ROME (Reuters) – ITA Airways will next year refresh its fleet with 39 new aircraft, allowing it to serve more long-distance destinations, the state-owned successor to Alitalia said on Friday.
Long-distance flights are more profitable than short and medium haul ones, where ITA and Alitalia ceded market share to low-cost rivals such as Ryanair and EasyJet.
ITA “has underwritten all the commitments for increasing the fleet in 2023, next year 39 new generation aircraft will enter into service” including nine wide-bodied Airbus A330-900, the company said in a statement.
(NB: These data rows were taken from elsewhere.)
| 300 | 10¹⁸ | −0.060 | −418 | −418 | −421 | −419 | −369 | 4.93×10¹⁶ |
| 300 | 3×10¹⁸ | −0.030 | −325 | −325 | −327 | −326 | −277 | 1.48×10¹⁷ |
| 300 | 10¹⁹ | +0.007 | −226 | −226 | −229 | −227 | −183 | 4.90×10¹⁷ |
| 300 | 3×10¹⁹ | +0.051 | −145 | −145 | −148 | −146 | −108 | 1.46×10¹⁸ |
| 300 | 10²⁰ | +0.132 | −75 | −75 | −78 | −76 | −50 | 4.73×10¹⁸ |
| 300 | 3×10²⁰ | +0.272 | −37 | −37 | −41 | −39 | −20 | 1.32×10¹⁹ |
| 600 | 10¹⁷ | −0.296 | −706 | −706 | −711 | −708 | −658 | 4.77×10¹⁵ |
| 600 | 3×10¹⁷ | −0.239 | −611 | −611 | −617 | −613 | −563 | 1.43×10¹⁶ |
| 600 | 10¹⁸ | −0.176 | −508 | −508 | −513 | −510 | −460 | 4.77×10¹⁶ |
| 600 | 3×10¹⁸ | −0.119 | −413 | −413 | −419 | −415 | −366 | 1.43×10¹⁷ |
| 600 | 10¹⁹ | −0.052 | −311 | −311 | −317 | −314 | −265 | 4.76×10¹⁷ |
| 600 | 3×10¹⁹ | +0.016 | −222 | −222 | −228 | −224 | −178 | 1.42×10¹⁸ |
| 600 | 10²⁰ | +0.115 | −134 | −134 | −140 | −136 | −96 | 4.61×10¹⁸ |
| 600 | 3×10²⁰ | +0.263 | −73 | −73 | −80 | −76 | −44 | 1.30×10¹⁹ |
| 900 | 10¹⁷ | −0.493 | −758 | −758 | −767 | −761 | −709 | 4.61×10¹⁵ |
| 900 | 3×10¹⁷ | −0.408 | −663 | −663 | −673 | −667 | −615 | 1.38×10¹⁶ |
| 900 | 10¹⁸ | −0.314 | −560 | −560 | −569 | −563 | −511 | 4.61×10¹⁶ |
| 900 | 3×10¹⁸ | −0.228 | −465 | −465 | −475 | −469 | −417 | 1.38×10¹⁷ |
| 900 | 10¹⁹ | −0.132 | −363 | −363 | −372 | −366 | −315 | 4.59×10¹⁷ |
| 900 | 3×10¹⁹ | −0.038 | −271 | −271 | −280 | −274 | −224 | 1.37×10¹⁸ |
| 900 | 10²⁰ | +0.086 | −176 | −176 | −186 | −180 | −133 | 4.47×10¹⁸ |
| 900 | 3×10²⁰ | +0.247 | −103 | −103 | −116 | −108 | −66 | 1.27×10¹⁹ |

With four different tenths of the k-points left out of the fit, the mean S at 300 K and 10¹⁹ electrons per cm³ is −227.1, −226.8, −227.2 and −227.2.

### Ordering F3-11

#### From the bands alone

The Seebeck coefficient S is the mean entropy that a carrier takes with it, over its charge. It depends on how the time between collisions changes with energy, and not on its size, so with few carriers, all of one kind, the bands nearly settle it. Rigid bands are filled to each doping. Two simple models show how much it hangs on the scattering: one time for all carriers, and a rate in proportion to the density of states, as sound waves give. σ/τ is the conductivity for each second of that one time. A mean S is tr(σS)/tr σ, in which each direction counts by its conductivity, so off-diagonal terms can put it outside the three entries shown. The second model's rate can turn the sign of S, which is that model's doing and no prediction. Where heat excites about as many carriers as the doping gives, electrons and holes cancel in S, which then hangs on the gap and on the ratio of their times.

The Seebeck coefficient of ordering F3-11 of BaSr2Br3Cl3 (F3) from its bands alone, for grains side by side. Solid lines give every carrier the same time between collisions, and dotted ones a rate of scattering in proportion to the density of states. Where the carriers are too heavy for bands, the values are only formal.

With holes, which are too heavy for band transport, so that these are formal values, BoltzTraP2's sums give the following, with S in μV/K:

| T (K) | Net doping per cm³ | Fermi level into the band (eV) | S xx | S yy | S zz | Mean S | Mean S in the second model | σ/τ (S/(m s)) |
| --- | --- | --- | --- | --- | --- | --- | --- | --- |
| 300 | 10¹⁷ | −0.210 | +912 | +913 | +890 | +906 | +814 | 5.64×10¹⁴ |
| 300 | 3×10¹⁷ | −0.182 | +818 | +818 | +796 | +812 | +719 | 1.69×10¹⁵ |
| 300 | 10¹⁸ | −0.151 | +714 | +715 | +692 | +708 | +616 | 5.63×10¹⁵ |
| 300 | 3×10¹⁸ | −0.123 | +620 | +620 | +597 | +613 | +521 | 1.69×10¹⁶ |
| 300 | 10¹⁹ | −0.091 | +516 | +517 | +494 | +510 | +418 | 5.61×10¹⁶ |
| 300 | 3×10¹⁹ | −0.063 | +422 | +423 | +400 | +416 | +324 | 1.67×10¹⁷ |
| 300 | 10²⁰ | −0.030 | +321 | +322 | +299 | +315 | +224 | 5.41×10¹⁷ |
| 300 | 3×10²⁰ | +0.001 | +234 | +234 | +213 | +228 | +140 | 1.51×10¹⁸ |
| 300 | 10²¹ | +0.040 | +148 | +148 | +131 | +144 | +68 | 4.12×10¹⁸ |
| 600 | 10¹⁷ | −0.493 | +998 | +999 | +994 | +997 | +937 | 3.30×10¹⁴ |
| 600 | 3×10¹⁷ | −0.436 | +904 | +905 | +900 | +903 | +842 | 9.90×10¹⁴ |
| 600 | 10¹⁸ | −0.374 | +800 | +801 | +796 | +799 | +739 | 3.30×10¹⁵ |
| 600 | 3×10¹⁸ | −0.317 | +705 | +707 | +701 | +705 | +644 | 9.90×10¹⁵ |
| 600 | 10¹⁹ | −0.254 | +602 | +603 | +598 | +601 | +540 | 3.30×10¹⁶ |
| 600 | 3×10¹⁹ | −0.197 | +507 | +508 | +503 | +506 | +446 | 9.86×10¹⁶ |
| 600 | 10²⁰ | −0.135 | +404 | +405 | +400 | +403 | +344 | 3.26×10¹⁷ |
| 600 | 3×10²⁰ | −0.076 | +310 | +312 | +308 | +310 | +253 | 9.54×10¹⁷ |
| 600 | 10²¹ | −0.007 | +210 | +211 | +211 | +210 | +161 | 2.95×10¹⁸ |
| 900 | 10¹⁷ | −0.791 | +1031 | +1032 | +1038 | +1033 | +994 | 2.47×10¹⁴ |
| 900 | 3×10¹⁷ | −0.705 | +937 | +938 | +944 | +939 | +899 | 7.40×10¹⁴ |
| 900 | 10¹⁸ | −0.612 | +833 | +834 | +840 | +835 | +796 | 2.47×10¹⁵ |
| 900 | 3×10¹⁸ | −0.527 | +739 | +740 | +745 | +741 | +701 | 7.40×10¹⁵ |
| 900 | 10¹⁹ | −0.433 | +635 | +636 | +642 | +637 | +597 | 2.47×10¹⁶ |
| 900 | 3×10¹⁹ | −0.348 | +540 | +541 | +547 | +542 | +503 | 7.39×10¹⁶ |
| 900 | 10²⁰ | −0.254 | +437 | +438 | +444 | +439 | +400 | 2.45×10¹⁷ |
| 900 | 3×10²⁰ | −0.167 | +342 | +343 | +350 | +344 | +307 | 7.25×10¹⁷ |
| 900 | 10²¹ | −0.068 | +239 | +240 | +248 | +241 | +208 | 2.30×10¹⁸ |

With four different tenths of the k-points left out of the fit, the mean S at 300 K and 10¹⁹ holes per cm³ is +509.0, +508.7, +507.5 and +510.3.

With electrons, BoltzTraP2's sums give the following, with S in μV/K:

| T (K) | Net doping per cm³ | Fermi level into the band (eV) | S xx | S yy | S zz | Mean S | Mean S in the second model | σ/τ (S/(m s)) |
| --- | --- | --- | --- | --- | --- | --- | --- | --- |
| 300 | 10¹⁷ | −0.121 | −615 | −616 | −615 | −616 | −565 | 4.95×10¹⁵ |
| 300 | 3×10¹⁷ | −0.092 | −521 | −521 | −521 | −521 | −471 | 1.48×10¹⁶ |
| 300 | 10¹⁸ | −0.060 | −418 | −418 | −418 | −418 | −368 | 4.94×10¹⁶ |
| 300 | 3×10¹⁸ | −0.030 | −324 | −325 | −324 | −325 | −276 | 1.48×10¹⁷ |
| 300 | 10¹⁹ | +0.007 | −226 | −226 | −225 | −226 | −181 | 4.92×10¹⁷ |
| 300 | 3×10¹⁹ | +0.051 | −144 | −144 | −143 | −144 | −105 | 1.45×10¹⁸ |
| 300 | 10²⁰ | +0.132 | −76 | −76 | −79 | −77 | −49 | 4.61×10¹⁸ |
| 300 | 3×10²⁰ | +0.270 | −42 | −43 | −36 | −40 | −25 | 1.34×10¹⁹ |
| 600 | 10¹⁷ | −0.296 | −708 | −708 | −707 | −708 | −657 | 4.74×10¹⁵ |
| 600 | 3×10¹⁷ | −0.239 | −613 | −613 | −612 | −613 | −562 | 1.42×10¹⁶ |
| 600 | 10¹⁸ | −0.177 | −510 | −510 | −509 | −510 | −459 | 4.74×10¹⁶ |
| 600 | 3×10¹⁸ | −0.119 | −416 | −416 | −415 | −416 | −365 | 1.42×10¹⁷ |
| 600 | 10¹⁹ | −0.053 | −314 | −314 | −313 | −314 | −264 | 4.72×10¹⁷ |
| 600 | 3×10¹⁹ | +0.015 | −225 | −225 | −224 | −225 | −178 | 1.40×10¹⁸ |
| 600 | 10²⁰ | +0.114 | −138 | −139 | −136 | −138 | −98 | 4.55×10¹⁸ |
| 600 | 3×10²⁰ | +0.262 | −78 | −79 | −59 | −72 | −46 | 1.30×10¹⁹ |
| 900 | 10¹⁷ | −0.494 | −762 | −762 | −754 | −760 | −710 | 4.55×10¹⁵ |
| 900 | 3×10¹⁷ | −0.409 | −667 | −668 | −660 | −665 | −615 | 1.37×10¹⁶ |
| 900 | 10¹⁸ | −0.315 | −563 | −564 | −556 | −561 | −511 | 4.55×10¹⁶ |
| 900 | 3×10¹⁸ | −0.229 | −469 | −470 | −462 | −467 | −417 | 1.36×10¹⁷ |
| 900 | 10¹⁹ | −0.132 | −366 | −367 | −359 | −364 | −315 | 4.54×10¹⁷ |
| 900 | 3×10¹⁹ | −0.038 | −274 | −275 | −266 | −272 | −225 | 1.35×10¹⁸ |
| 900 | 10²⁰ | +0.085 | −180 | −181 | −169 | −177 | −135 | 4.40×10¹⁸ |
| 900 | 3×10²⁰ | +0.247 | −103 | −105 | −83 | −98 | −64 | 1.24×10¹⁹ |

With four different tenths of the k-points left out of the fit, the mean S at 300 K and 10¹⁹ electrons per cm³ is −226.2, −225.1, −225.4 and −226.1.

#### Limits

The error bar on a Seebeck coefficient from the bands alone is its largest change when a tenth of the k-points is left out of the fit. That covers the sampling alone, and not the functional or the model. At the edges HSE06 makes the holes 0.95 times as heavy and the electrons 0.94 times as heavy as r²SCAN does. The mobilities rest on r²SCAN's masses, and where polar phonons rule they go about as the mass to the power −3/2. Spin–orbit coupling is left out of F3-11, though heavy elements make up much of a band edge in the run that relaxed the cell, so that side's mass is uncertain. No power factor of F3-1 is given. It would need the static permittivity and the elastic constants of this cell from DFT. The bands are taken as rigid, and as they are at 0 K. Whether the crystal can be doped so far, or survives these temperatures, isn't decided here.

Older aircraft will discontinue service, ITA said, stating that the upgrade will mean a 73% increase in the ASK (available seat kilometre) metric, measuring passenger carrying capacity.
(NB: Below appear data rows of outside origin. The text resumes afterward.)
# Simulated properties of BaSrHgPbO4, polymorph F1 (part 2 of 2)

The nominal charges in BaSrHgPbO4 are Ba +2, Sr +2, Hg +2, Pb +2 and O -2. A structure search gave the polymorphs and their orderings their names. “The learned potential” is the interatomic potential of that search. PET-MAD and PET-OMat are open learned potentials, and are named wherever they're used. These logs supplement a report on the compound, whose other calculations supply the inputs that aren't derived here.

F1-1, one ordering of polymorph F1, as relaxed in r²SCAN+rVV10 with no U, in fractional coordinates:
Cm; a 13.810, b 3.810, c 6.268, α 90.0, β 111.0, γ 90.0
Ba 2a 0.362 0.000 0.051
Sr 2a 0.127 0.000 0.226
Hg 2a 0.127 0.500 0.713
Pb 2a 0.382 0.500 0.567
O 2a 0.052 0.500 0.378
O 2a 0.206 0.500 0.050
O 2a 0.455 0.500 0.929
O 2a 0.288 0.000 0.584
Ba has 6 O at 2.56–2.87 Å; Sr has 6 O at 2.43–2.63 Å; Hg has 2 O at 1.98–2.00 Å; Pb has 3 O at 2.13–2.33 Å.
By those neighbours, the Ba polyhedra share edges with one another and form chains; the Sr polyhedra share edges with one another and form chains; no two Hg share an anion; the Pb polyhedra share corners with one another and form chains. All the bonds between cations and anions together form a three-dimensional network.

A calculation below may use another cell or other axes, or relax the structure again.

## Native point defects in polymorph F1 of BaSrHgPbO₄

### The set-up

The host is state F1-1, which belongs to polymorph F1. Its space group is Cm, with 8 atoms in its smallest cell.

By the end of 2023, ITA said it will have 96 planes, half of which will be new, including the single-aisle A321Neo. With the expanded fleet, the airline plans to open new routes from Rome to San Francisco, Washington, Riyadh, Jeddah and Kuwait City.
ITA was established in late 2020 from the ashes of bankrupt Alitalia, and has yet to turn a profit.
Until last month, the Italian government was locked in talks over the sale of a majority stake in ITA to U.S. private equity fund Certares, backed by Air France-KLM and Delta.
The exclusivity period with Certares expired on Oct. 31 without a deal. Previously, Germany’s Lufthansa and shipping group MSC had filed a rival joint bid for the struggling Italian carrier.